[Aim of the exercise]:
According to the beneficial ownership excerpt, how many shares of common stock were issued and outstanding on March 25, 2011?

[Excerpt to read]:
- - -
The following table sets forth certain information regarding beneficial ownership of our common stock as of March 25, 2011.

  
by each person who is known by us to beneficially own more than 5% of our common stock;
  
by each of our officers and directors; and
  
by all of our officers and directors as a group.

NAME AND ADDRESS
OF OWNER (1)
 
TITLE OF
CLASS
 
NUMBER OF
SHARES OWNED (2)
 
PERCENTAGE OF
CLASS (3)
             
Michael H. Neufeld (4)
 
Common Stock
 
20,110,098 (5)
 
50.37%
             
William L. Sudderth (4)
 
Common Stock
 
20,035,098 (6)
 
50.22%
             
Richard A. Lindermanis
 
Common Stock
 
2,425,595 (7)
 
7.16%
             
Alan Gelfand
 
Common Stock
 
525,000 (8)
 
1.54%
             
David J. Moss
 
Common Stock
 
600,000 (9)
 
1.76%
             
All Officers and Directors
 
Common Stock
 
29,017,538 (10)
 
70.48%
As a Group (5 persons)
           
             
Teton Royalty Ltd. (4)
 
Common Stock
 
10,478,253 (11)
 
26.42%
             
TR Energy, Inc. (12)
 
Common Stock
 
4,200,000
 
12.48%

* Less than 1%.

(1) The address is c/o Pegasi Energy Resources Corporation, 218 N. Broadway, Suite 204, Tyler, Texas 75702.

(2) Beneficial Ownership is determined in accordance with the rules of the SEC and generally includes voting or investment power with respect to securities. Shares of common stock subject to options or warrants currently exercisable or convertible, or exercisable or convertible within 60 days of March 25, 2011 are deemed outstanding for computing the percentage of the person holding such option or warrant but are not deemed outstanding for computing the percentage of any other person.

(3) Based upon 33,660,801 shares issued and outstanding on March 25, 2011.

(4) Messrs. Neufeld and Sudderth are co-owners, executive officers and directors of Teton Royalty Ltd.

(5) Includes 25,000 shares of common stock underlying warrants and 238,095 shares of common stock underlying options that are currently exercisable or exercisable within 60 days.  Also includes 4,200,000 shares of common stock held by TR Energy, Inc., 4,480,000 shares of common stock held by Teton Royalty Ltd., 52,500 shares of common stock underlying warrants held by Teton Royalty Ltd. and 5,945,753 shares of common stock issuable upon conversion of debt held by Teton Royalty Ltd.  Mr. Neufeld disclaims 50% of the shares held by Teton Royalty Ltd., which corresponds to his 50% ownership interest in the entity.
- - -
[Study material]:

Properties predicted by machine learning for materials that may not exist.

At the ML-DFT (r2SCAN) level, ZnSiSe glass (atomic ratio Zn:Si:Se = 32:17:51) (remark: a learned potential made the glass) shows a total dielectric constant (electronic + ionic) of 10.4.
At the ML-DFT (r2SCAN) level, amorphous Ta67N33 at 2.442 g/cm³ (remark: a learned potential made the glass) shows a total dielectric constant (electronic + ionic) of 17.8.
According to ML-DFT (r2SCAN), amorphous Zr57Al33Ga10 oxide (remark: a learned potential made the glass) has a total dielectric constant (electronic + ionic) of 17.6.
According to ML-DFT (r2SCAN), GeSbTeSe glass (atomic ratio Ge:Sb:Te:Se = 19:19:11:51) (remark: a learned potential made the glass) has a total dielectric constant (electronic + ionic) of 17.2.
At the ML-DFT (r2SCAN) level, GeSbSe glass (atomic ratio Ge:Sb:Se = 26:7:67) (remark: a learned potential made the glass) shows a total dielectric constant (electronic + ionic) of 9.7.
At the ML-DFT (r2SCAN) level, amorphous B39Si34Zn27 oxide (remark: a learned potential made the glass) shows a total dielectric constant (electronic + ionic) of 5.54.
According to ML-DFT (r2SCAN), non-crystalline La2O3-TiO2 (molar ratio 69.5:30.5) (remark: a learned potential made the glass) has a total dielectric constant (electronic + ionic) of 25.6.
At the ML-DFT (r2SCAN) level, Hf–Y–Al–La–O–N glass (28.1 at.% Hf, 5.3 at.% Y, 3.4 at.% Al, 1.1 at.% La, 44 at.% O and 18 at.% N) (remark: a learned potential made the glass) shows a total dielectric constant (electronic + ionic) of 21.3.
According to ML-DFT (r2SCAN), amorphous Ti63Hf25Nb12 oxide (remark: a learned potential made the glass) has a total dielectric constant (electronic + ionic) of 26.4.
At the ML-DFT (r2SCAN) level, Zn37Si8.7O54.3 glass (remark: a learned potential made the glass) shows a total dielectric constant (electronic + ionic) of 10.5.
According to ML-DFT (r2SCAN), SnGeSbTe glass (atomic ratio Sn:Ge:Sb:Te = 15:30:19:36) (remark: a learned potential made the glass) has a total dielectric constant (electronic + ionic) of 39.6.
According to ML-DFT (r2SCAN), Nb–Ta–O–N glass (21 at.% Nb, 11.8 at.% Ta, 37.6 at.% O and 29.6 at.% N) (remark: a learned potential made the glass) has a total dielectric constant (electronic + ionic) of 28.6.
At the ML-DFT (r2SCAN) level, TiSiSe glass (atomic ratio Ti:Si:Se = 35:13:52) (remark: a learned potential made the glass) shows a total dielectric constant (electronic + ionic) of 15.8.
At the ML-DFT (r2SCAN) level, amorphous Al45In7Te39Se9 (remark: a learned potential made the glass) shows a total dielectric constant (electronic + ionic) of 13.2.
According to ML-DFT (r2SCAN), Al19.5Ti15.2W1.4O63.9 glass (remark: a learned potential made the glass) has a total dielectric constant (electronic + ionic) of 15.8.
At the ML-DFT (r2SCAN) level, Ti–Sc–B–O–N glass (31.7 at.% Ti, 4.8 at.% Sc, 3.2 at.% B, 30.2 at.% O and 30.2 at.% N) (remark: a learned potential made the glass) shows a total dielectric constant (electronic + ionic) of 32.2.
According to ML-DFT (r2SCAN), GeSbSe glass (atomic ratio Ge:Sb:Se = 52:27:21) (remark: a learned potential made the glass) has a total dielectric constant (electronic + ionic) of 28.5.
According to ML-DFT (r2SCAN), GeSiTeSe glass (atomic ratio Ge:Si:Te:Se = 34:24:17:25) (remark: a learned potential made the glass) has a total dielectric constant (electronic + ionic) of 15.6.
According to ML-DFT (r2SCAN), SiC:H glass (20 at.% Si, 35 at.% C and 45 at.% H, ρ = 2.515 g/cm³) (remark: a learned potential made the glass) has a total dielectric constant (electronic + ionic) of 7.40.
At the ML-DFT (r2SCAN) level, Ge28.7Si4.7O66.7 glass (remark: a learned potential made the glass) shows a total dielectric constant (electronic + ionic) of 5.30.
At the ML-DFT (r2SCAN) level, amorphous Zr78Te22 oxide (remark: a learned potential made the glass) shows a total dielectric constant (electronic + ionic) of 21.4.
At the ML-DFT (r2SCAN) level, BCN:H glass (66 at.% B, 19 at.% C, 5 at.% N and 10 at.% H, ρ = 2.025 g/cm³) (remark: a learned potential made the glass) shows a total dielectric constant (electronic + ionic) of 11.8.
According to ML-DFT (r2SCAN), W14.4Ga8.4Hf7.2O70.1 glass (remark: a learned potential made the glass) has a total dielectric constant (electronic + ionic) of 10.4.
According to ML-DFT (r2SCAN), AgGeS glass (atomic ratio Ag:Ge:S = 17:32:51) (remark: a learned potential made the glass) has a total dielectric constant (electronic + ionic) of 15.3.
At the ML-DFT (r2SCAN) level, amorphous Ti86Si14 oxynitride with 50% N (remark: a learned potential made the glass) shows a total dielectric constant (electronic + ionic) of 30.7.
At the ML-DFT (r2SCAN) level, GaSeS glass (atomic ratio Ga:Se:S = 21:73:6) (remark: a learned potential made the glass) shows a total dielectric constant (electronic + ionic) of 10.9.
According to ML-DFT (r2SCAN), amorphous Al58As31Ti11 oxide (remark: a learned potential made the glass) has a total dielectric constant (electronic + ionic) of 9.6.
At the ML-DFT (r2SCAN) level, Zr13.8Al12.2Ca10.2Y3.1O60.7 glass (remark: a learned potential made the glass) shows a total dielectric constant (electronic + ionic) of 15.5.
At the ML-DFT (r2SCAN) level, Hf–Zr–O–N glass (29 at.% Hf, 8.6 at.% Zr, 36.8 at.% O and 25.6 at.% N) (remark: a learned potential made the glass) shows a total dielectric constant (electronic + ionic) of 25.4.
According to ML-DFT (r2SCAN), amorphous Si72C28 at 2.199 g/cm³ (remark: a learned potential made the glass) has a total dielectric constant (electronic + ionic) of 16.1.
At the ML-DFT (r2SCAN) level, GePSe glass (atomic ratio Ge:P:Se = 19:15:66) (remark: a learned potential made the glass) shows a total dielectric constant (electronic + ionic) of 8.6.
According to ML-DFT (r2SCAN), amorphous Si46H41P13 oxide (remark: a learned potential made the glass) has a total dielectric constant (electronic + ionic) of 4.23.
- - -
[Response]:
33,660,801 shares were issued and outstanding on that date.